Between 1992 and 2004, Dieter Blum redefined the "cowboy myth", - a genre of high and trivial culture. Blum defines the archetype of the cowboy as the mental vade mecum for the accelerated individual society, a synthesis of old and new values. His image motifs are full of allusions, references and visions.
The fascination of movement. About the power of speed. In the silence of pausing in the midst of the dynamics. In loneliness. The elegance of sensuality.
Blum's world-famous photographs transformed the myth of freedom into the world of everyday life. Many motifs have become established in the mainstream of collective visual memory. Blum's trademark: the coarse grain and the exaggerated coloration, which gives his works an almost cinematic drama.
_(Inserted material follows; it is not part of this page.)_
0.7682, 0.964], ["Si", 0.5081, 0.0419, 0.499], ["O", 0.757, 0.5822, 0.9523], ["O", 0.2419, 0.4634, 0.537], ["O", 0.0117, 0.1, 0.7696], ["Si", 0.6594, 0.7292, 0.6692], ["Ta", 0.5484, 0.3719, 0.4674], ["Si", 0.7945, 0.164, 0.6212], ["Si", 0.2123, 0.7141, 0.6194], ["O", 0.4336, 0.5087, 0.7145], ["O", 0.8977, 0.8582, 0.6764], ["Si", 0.6472, 0.6603, 0.9338], ["O", 0.8623, 0.8953, 0.989], ["O", 0.2451, 0.6781, 0.9161], ["O", 0.0874, 0.0068, 0.6198], ["O", 0.1128, 0.2933, 0.8614], ["O", 0.1028, 0.5328, 0.4481], ["Ta", 0.0468, 0.9499, 0.8771], ["O", 0.0566, 0.5295, 0.9249], ["Si", 0.6187, 0.4424, 0.8896], ["O", 0.959, 0.4495, 0.8626], ["O", 0.4832, 0.3252, 0.6655], ["O", 0.2587, 0.6122, 0.5918], ["O", 0.6226, 0.0742, 0.9098], ["Si", 0.4695, 0.5722, 0.7543], ["O", 0.3737, 0.3567, 0.9858], ["O", 0.5311, 0.0389, 0.454], ["O", 0.7507, 0.1377, 0.5784], ["O", 0.4084, 0.3713, 0.4227], ["O", 0.8232, 0.0207, 0.5147], ["Si", 0.0436, 0.3023, 0.6251], ["O", 0.035, 0.0294, 0.462], ["O", 0.144, 0.2161, 0.6439], ["Si", 0.9523, 0.125, 0.7269], ["O", 0.703, 0.7913, 0.5409], ["Si", 0.4536, 0.8152, 0.6331], ["O", 0.9267, 0.7657, 0.5033], ["Si", 0.8833, 0.3574, 0.7615], ["Si", 0.6316, 0.363, 0.761], ["Ta", 0.4182, 0.0423, 0.6929], ["O", 0.1278, 0.7735, 0.4523], ["Si", 0.807, 0.7723, 0.8835], ["O", 0.6341, 0.2572, 0.442], ["Si", 0.2343, 0.4859, 0.7733], ["O", 0.8598, 0.4805, 0.7393], ["O", 0.061, 0.2752, 0.9412], ["O", 0.4753, 0.9448, 0.6508], ["O", 0.5972, 0.6205, 0.5168], ["Si", 0.566, 0.0656, 0.9526], ["O", 0.7248, 0.8001, 0.6351], ["O", 0.7596, 0.7872, 0.8396], ["O", 0.6603, 0.102, 0.9849], ["O", 0.3608, 0.1881, 0.7131]]}, "structure_after_r2scan": {"lattice_angstrom": [[11.347, 0.0, 0.0], [0.0, 11.347, 0.0], [0.0, 0.0, 34.662]], "sites_fractional": [["Al", 0.9784, 0.985, 0.4132], ["Ga", 0.2819, 0.2625, 0.4065], ["Al", 0.973, 0.4728, 0.42], ["Ga", 0.2433, 0.7864, 0.4075], ["Al", 0.4696, 0.9655, 0.4106], ["Ga", 0.7538, 0.2766, 0.4039], ["Al", 0.4747, 0.4886, 0.3993], ["Ga", 0.7746, 0.7714, 0.4103], ["As", 0.1184, 0.3678, 0.3727], ["As", 0.3848, 0.1188, 0.3671], ["As", 0.1122, 0.8918, 0.366], ["As", 0.354, 0.6334, 0.3687], ["As", 0.6289, 0.3899, 0.3604], ["As", 0.8707, 0.1257, 0.3716], ["As", 0.6251, 0.8705, 0.3706], ["As", 0.8854, 0.6228, 0.3726], ["Al", 0.0014, 0.2473, 0.329], ["Ga", 0.2521, 0.006, 0.3267], ["Al", 0.0003, 0.7486, 0.328], ["Ga", 0.2395, 0.4945, 0.329], ["Al", 0.503, 0.249, 0.3265], ["Ga", 0.7458, 0.9984, 0.3288], ["Al", 0.4982, 0.7468, 0.3288], ["Ga", 0.7605, 0.5129, 0.3257], ["As", 0.1246, 0.125, 0.2864], ["As", 0.3754, 0.375, 0.2864], ["As", 0.1246, 0.625, 0.2864], ["As", 0.3754, 0.875, 0.2864], ["As", 0.6246, 0.125, 0.2864], ["As", 0.8754, 0.375, 0.2864], ["As", 0.6246, 0.625, 0.2864], ["As", 0.8754, 0.875, 0.2864], ["Al", 0.0, 0.0, 0.2455], ["Ga", 0.25, 0.25, 0.2455], ["Al", 0.0, 0.5, 0.2455], ["Ga", 0.25, 0.75, 0.2455], ["Al", 0.5, 0.0, 0.2455], ["Ga", 0.75, 0.25, 0.2455], ["Al", 0.5, 0.5, 0.2455], ["Ga", 0.75, 0.75, 0.2455], ["As", 0.1246, 0.375, 0.2046], ["As", 0.3754, 0.125, 0.2046], ["As", 0.1246, 0.875, 0.2046], ["As", 0.3754, 0.625, 0.2046], ["As", 0.6246, 0.375, 0.2046], ["As", 0.8754, 0.125, 0.2046], ["As", 0.6246, 0.875, 0.2046], ["As", 0.8754, 0.625, 0.2046], ["Al", 0.0, 0.25, 0.1637], ["Ga", 0.25, 0.0, 0.1637], ["Al", 0.0, 0.75, 0.1637], ["Ga", 0.25, 0.5, 0.1637], ["Al", 0.5, 0.25, 0.1637], ["Ga", 0.75, 0.0, 0.1637], ["Al", 0.5, 0.75, 0.1637], ["Ga", 0.75, 0.5, 0.1637], ["As", 0.1246, 0.125, 0.1228], ["As", 0.3754, 0.375, 0.1228], ["As", 0.1246, 0.625, 0.1228], ["As", 0.3754, 0.875, 0.1228], ["As", 0.6246, 0.125, 0.1228], ["As", 0.8754, 0.375, 0.1228], ["As", 0.6246, 0.625, 0.1228], ["As", 0.8754, 0.875, 0.1228], ["Al", 0.9959, 0.0114, 0.081], ["Ga", 0.2449, 0.2476, 0.0828], ["Al", 0.0003, 0.5005, 0.0813], ["Ga", 0.2559, 0.7425, 0.0832], ["Al", 0.5053, 0.994, 0.083], ["Ga", 0.7555, 0.2488, 0.0793], ["Al", 0.5062, 0.4986, 0.0819], ["Ga", 0.7474, 0.7489, 0.0814], ["As", 0.1187, 0.3682, 0.0393], ["As", 0.3698, 0.1148, 0.0433], ["As", 0.1156, 0.8693, 0.0466], ["As", 0.4005, 0.638, 0.0432], ["As", 0.6296, 0.3754, 0.0353], ["As", 0.8916, 0.1471, 0.0339], ["As", 0.6239, 0.8736, 0.0407], ["As", 0.882, 0.6313, 0.0388], ["Al", 0.9886, 0.3051, 0.9837], ["Ga", 0.2474, 0.9776, 0.0059], ["Al", 0.9702, 0.7946, 0.9997], ["Ga", 0.2706, 0.4968, 0.0166], ["Al", 0.4771, 0.2535, 0.0048], ["Ga", 0.7671, 0.9953, 0.0049], ["Al", 0.4833, 0.8037, 0.9893], ["Ga", 0.7755, 0.4977, 0.997], ["Ta", 0.828, 0.858, 0.7275], ["O", 0.1397, 0.5176, 0.7343], ["O", 0.3843, 0.65, 0.5306], ["Ta", 0.8563, 0.388, 0.4954], ["O", 0.3812, 0.0743, 0.5065], ["O", 0.3136, 0.7743, 0.6313], ["O", 0.5059, 0.7804, 0.5874], ["Si", 0.141, 0.3405, 0.5363], ["O", 0.7168, 0.5955, 0.6841], ["O", 0.8872, 0.4123, 0.9644], ["O", 0.0199, 0.3909, 0.6506], ["O", 0.2147, 0.2224, 0.5269], ["O", 0.5659, 0.4006, 0.8436], ["O", 0.5179, 0.6988, 0.6573], ["O", 0.4623, 0.9231, 0.7323], ["Si", 0.571, 0.086, 0.8603], ["O", 0.708, 0.2341, 0.6432], ["O", 0.179, 0.8704, 0.8903], ["Si", 0.0494, 0.3849, 0.8312], ["O", 0.6103, 0.0984, 0.5174], ["Ta", 0.2103, 0.8062, 0.9448], ["Si", 0.5549, 0.2663, 0.8287], ["O", 0.5085, 0.6974, 0.7501], ["Si", 0.6003, 0.2416, 0.6734], ["Ta", 0.5345, 0.7408, 0.5348], ["O", 0.5355, 0.2681, 0.7824], ["O", 0.6706, 0.8692, 0.7701], ["O", 0.8301, 0.0288, 0.7244], ["O", 0.7521, 0.3174, 0.7786], ["O", 0.655, 0.8145, 0.7039], ["O", 0.153, 0.6435, 0.5209], ["O", 0.5437, 0.6894, 0.962], ["O", 0.6659, 0.1868, 0.8458], ["Si", 0.5608, 0.8243, 0.7409], ["O", 0.9235, 0.2059, 0.6178], ["O", 0.4252, 0.2958, 0.4964], ["O", 0.7946, 0.0173, 0.6392], ["O", 0.2872, 0.3528, 0.7497], ["Si", 0.0411, 0.8922, 0.5859], ["O", 0.2763, 0.4399, 0.9159], ["O", 0.864, 0.6453, 0.8853], ["Si", 0.8344, 0.5816, 0.7121], ["Ta", 0.0957, 0.5088, 0.6804], ["O", 0.9089, 0.8541, 0.5992], ["O", 0.2361, 0.405, 0.6709], ["O", 0.9, 0.874, 0.8905], ["O", 0.3457, 0.5556, 0.7766], ["Ta", 0.891, 0.4968, 0.909], ["Ta", 0.3596, 0.3472, 0.6981], ["O", 0.6879, 0.3972, 0.4912], ["O", 0.7486, 0.4096, 0.8938], ["O", 0.4905, 0.9417, 0.9653], ["Si", 0.1226, 0.2259, 0.9022], ["O", 0.3239, 0.8058, 0.9846], ["Ta", 0.0589, 0.6452, 0.4765], ["O", 0.9012, 0.5535, 0.4658], ["O", 0.5062, 0.8826, 0.5098], ["O", 0.8215, 0.2294, 0.5141], ["Si", 0.1311, 0.062, 0.6552], ["O", 0.694, 0.7777, 0.9119], ["O", 0.8735, 0.3558, 0.4375], ["Ta", 0.9451, 0.9221, 0.4928], ["Ta", 0.3728, 0.3147, 0.9317], ["O", 0.4752, 0.1783, 0.9582], ["O", 0.0516, 0.1021, 0.8948], ["O", 0.6368, 0.3076, 0.7137], ["Si", 0.2653, 0.58, 0.5413], ["O", 0.3633, 0.8698, 0.4254], ["Ta", 0.7615, 0.6489, 0.5032], ["Si", 0.1918, 0.5505, 0.9301], ["Si", 0.3171, 0.198, 0.4944], ["O", 0.2542, 0.0078, 0.6716], ["O", 0.5516, 0.5111, 0.4421], ["O", 0.0922, 0.3325, 0.5809], ["O", 0.8793, 0.8833, 0.436], ["O", 0.8342, 0.5155, 0.5315], ["O", 0.2629, 0.2047, 0.9107], ["O", 0.12, 0.7756, 0.5912], ["O", 0.0359, 0.9338, 0.5415], ["O", 0.5888, 0.5776, 0.8953], ["O", 0.9772, 0.3376, 0.7931], ["Si", 0.7101, 0.9099, 0.8151], ["O", 0.8237, 0.9954, 0.8092], ["Si", 0.7462, 0.1181, 0.5287], ["O", 0.4586, 0.1719, 0.8473], ["O", 0.9161, 0.2511, 0.7252], ["O", 0.2538, 0.1963, 0.4535], ["O", 0.0245, 0.3666, 0.5105], ["O", 0.7205, 0.7099, 0.4559], ["O", 0.9521, 0.8661, 0.7638], ["Si", 0.9581, 0.9795, 0.7925], ["O", 0.0493, 0.9541, 0.8268], ["O", 0.2015, 0.5656, 0.9754], ["O", 0.1536, 0.6349, 0.6532], ["Si", 0.8277, 0.8799, 0.6353], ["O", 0.8254, 0.6936, 0.7404], ["O", 0.5608, 0.1063, 0.6826], ["O", 0.5846, 0.4848, 0.764], ["O", 0.5957, 0.9711, 0.833], ["O", 0.5208, 0.3634, 0.9135], ["O", 0.0349, 0.0695, 0.6907], ["O", 0.1575, 0.4569, 0.8095], ["O", 0.9495, 0.5901, 0.6857], ["O", 0.1955, 0.9736, 0.9552], ["O", 0.0622, 0.7627, 0.9596], ["Si", 0.5089, 0.0211, 0.4947], ["O", 0.7526, 0.5796, 0.9484], ["O", 0.2426, 0.4425, 0.5324], ["O", 0.0054, 0.0886, 0.7675], ["Si", 0.6542, 0.7128, 0.6674], ["Ta", 0.5454, 0.36, 0.4638], ["Si", 0.7937, 0.1472, 0.6183], ["Si", 0.2094, 0.6946, 0.6145], ["O", 0.4334, 0.4978, 0.7102], ["O", 0.8875, 0.8439, 0.678], ["Si", 0.6403, 0.6574, 0.9313], ["O", 0.8657, 0.8883, 0.9834], ["O", 0.2441, 0.67, 0.9113], ["O", 0.0841, 0.9852, 0.619], ["O", 0.1114, 0.2892, 0.8599], ["O", 0.1038, 0.5227, 0.4447], ["Ta", 0.0448, 0.9474, 0.8805], ["O", 0.0534, 0.5276, 0.9197], ["Si", 0.6116, 0.4395, 0.8866], ["O", 0.9531, 0.4458, 0.8591], ["O", 0.484, 0.3139, 0.6603], ["O", 0.2531, 0.5886, 0.5882], ["O", 0.5653, 0.0454, 0.9034], ["Si", 0.4668, 0.5582, 0.751], ["O", 0.3685, 0.3565, 0.9841], ["O", 0.5384, 0.0241, 0.4503], ["O", 0.7472, 0.1237, 0.5756], ["O", 0.4073, 0.3631, 0.4196], ["O", 0.8162, 0.0014, 0.5124], ["Si", 0.0449, 0.2816, 0.6208], ["O", 0.0302, 0.0199, 0.4608], ["O", 0.1449, 0.1956, 0.6398], ["Si", 0.9485, 0.1126, 0.7247], ["O", 0.7064, 0.7701, 0.538], ["Si", 0.4517, 0.7974, 0.6295], ["O", 0.9279, 0.7508, 0.5], ["Si", 0.8797, 0.3428, 0.7597], ["Si", 0.6277, 0.3484, 0.7581], ["Ta", 0.4153, 0.0264, 0.6901], ["O", 0.1269, 0.7635, 0.4487], ["Si", 0.8019, 0.7723, 0.8823], ["O", 0.6286, 0.2472, 0.4371], ["Si", 0.2295, 0.4701, 0.769], ["O", 0.8533, 0.4653, 0.7374], ["O", 0.0614, 0.2793, 0.9399], ["O", 0.4698, 0.9258, 0.6489], ["O", 0.6006, 0.6016, 0.5132], ["Si", 0.5571, 0.0557, 0.9504], ["O", 0.7203, 0.785, 0.6339], ["O", 0.7523, 0.7955, 0.8385], ["O", 0.6824, 0.0822, 0.9687], ["O", 0.3598, 0.1769, 0.7071]]}, "definitions": "The barrier for holes is the channel's valence edge less the insulator's, and that for electrons is the insulator's conduction edge less the channel's. By our own rule, the glass's valence edge passes over one filled level for every 20 anions, which in oxides usually puts it 0.2 to 0.7 eV under the highest, and with nitrogen can put it further. Its conduction edge passes over up to as many empty levels that are spread over fewer than ten atoms.", "run_times": ["r²SCAN and HSE06 on the channel's crystal in our DFT code (8 atoms): 41 s on 16 vCPUs (AMD EPYC).", "melt, quench and vibrations of the glass with PET-MAD, 6 runs (107 atoms): 2,480 to 3,565 s each on 4 vCPUs (AMD EPYC).", "r²SCAN relaxation of the glass in our DFT code, 6 runs (107 atoms): 156 to 542 s each on 16 vCPUs (Intel Xeon).", "levels of the glass in our DFT code, once with HSE06 and twice with dielectric-dependent PBE0, 6 runs (107 atoms): 221 to 719 s each on 16 vCPUs (AMD EPYC, Intel Xeon).", "melt and quench of the insulator on the channel with PET-MAD, 10 runs (245 atoms): 529 to 1,305 s each on 16 vCPUs (AMD EPYC, Intel Xeon).", "r²SCAN relaxation of the stack in our DFT code, 10 runs (245 atoms): 223 to 1,096 s each on 16 vCPUs (AMD EPYC, Intel Xeon)."]}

Blum depicts possible forms of individual freedom and also finds a new image of men in his photographs of dancers. The dancer Ismael Ivo compares the shoots with Blum against the background of his collaboration with Robert Mapplethorpe: "Blum mastered the time of movement in photography and immortalized the image in a genius capture." Blum's breathtaking images of dancers show male body movements, emotions and the age-old desire being able to fly, excellence, wildness and continuity, defenselessness, sensuality and almost sculptural physicality. The exhibition MEN shows approximately fifteen large-format and now rare photographs, including the last available image titled "Low Clearance".